§ **Exercise text**:
════

TVM Monthly - June 2020

As discussed with TVM PPMC, we would like to give a summary of the project per month, so people can get a better sense of what is going on in the community.

Feedback and suggestions are welcomed so that we can further improve the report.

Community

The community also welcomes new committer Siju Samuel (@siju-samuel), and new reviewers @wpan11nv and Matthew Brookhart (@mbrookhart).

This forum got 103k pageviews, 2.8k user visits in the last month (down from 112K pageviews and 3.1k user visits in May).

Logan Weber and Andrew Reusch published a new TVM blogpost on How TVM is Taming Tiny, a.k.a. Micro-TVM.

Relatedly, there was an Embedded Focused Online Meetup on June 18th 2020. You can check out the video of the meetup here. Look for posts labeled “Meetup” if you won’t want to miss out on the next online meetup!

Features and Improvements

In the previous month, the community has made good progress on performance improvement, operator/backend coverage, codebase refactor.

Here are a few highlights.

  • The addition of a CoreML codegen using the BYOC feature to offload subgraphs to Apple’s Neural Engine on iOS devices #5634

  • Addition of bfloat16 #5601

  • A new TVM Target ID registry to streamline target specification #5838

  • Optimized convolution performance for armv8 architectures #5754

  • Rust bindings refactor in TVM #5527, #5769, #5830

  • New Micro-TVM tutorials and documentation #5655

More improvements along with details are listed below.

════

§ **What is required**:
According to the TVM monthly report, on what date was the Embedded Focused Online Meetup held? Please give the full date.

§ **Data section**:
════

PBE gives a (001)-oriented surface of cuprostibite (Cu2Sb) (film thickness 6.2 Å) a mean NN distance of 2.616 Å, a slab thickness d between the centres of the outermost atoms of 3.986 Å and a closest atom–atom distance of 2.508 Å.
PBEsol predicts that the (010) surface of Ta2WMoN4 (Cm) (4.6 Å film) has a mean NN distance of 1.986 Å, a slab thickness d between the centres of the outermost atoms of 3.462 Å and a closest atom–atom distance of 1.927 Å.
rev-vdW-DF2 predicts that an ultrathin sheet of SnBiSbTe4 (R3m, rhombohedral) (2-layer stack) has a mean NN distance of 3.098 Å, a thickness excluding van der Waals radii of 25.15 Å and a mean layer spacing of 13.95 Å.
PBE gives the zinc blende BP(110) surface (F-43m, cubic) (film thickness 6.4 Å) a mean NN distance of 1.916 Å, a slab thickness d between the centres of the outermost atoms of 5.099 Å and a closest atom–atom distance of 1.893 Å.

Simulation summary

Formula & Space group & Method & Bulk modulus [GPa] \\
\hline
cubic MgCdAl₄S₈ & F-43m & PET-OMAD-S (machine-learned potential) & 82 \\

Simulation summary

Ni₂PdCuSn₄ [P3̄m1] by SCAN+rVV10 (remark: doubtful: it includes the strain energy of another functional's geometry) -> ΔHf -0.26 eV atom⁻¹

gas-phase dissociative ionization e⁻ + n-C3F7 → C3F6 + F⁺ + 2 e⁻, parent molecule: heptafluoropropyl radical
functional: PBE0-D3(BJ)//ωB97X-D3(BJ)
remark: not checked against measurements
thermodynamic energy threshold E_thr at 0 K: 19.98 eV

First-principles data

gas-phase dissociation ZnH(OSiMe3)⁺ → ZnH + OSiMe3⁺ (rearranged) by ωB97M-V//ωB97X-D3(BJ) (remark: not checked against measurements) -> energy of dissociation at 0 K 1.66 eV
SiH3Cl on the mixed cobalt/silicon-terminated CoSi (100) surface by rev-vdW-DF2 (remark: this method missed its lab check on binding energies) -> harmonic free energy of adsorption at 10 Pa and 200 °C -0.33 eV, harmonic free energy of adsorption at 10 Pa and 300 °C -0.08 eV, harmonic free energy of adsorption at 10 Pa and 400 °C 0.17 eV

════

§ **Written reply**:
June 18th 2020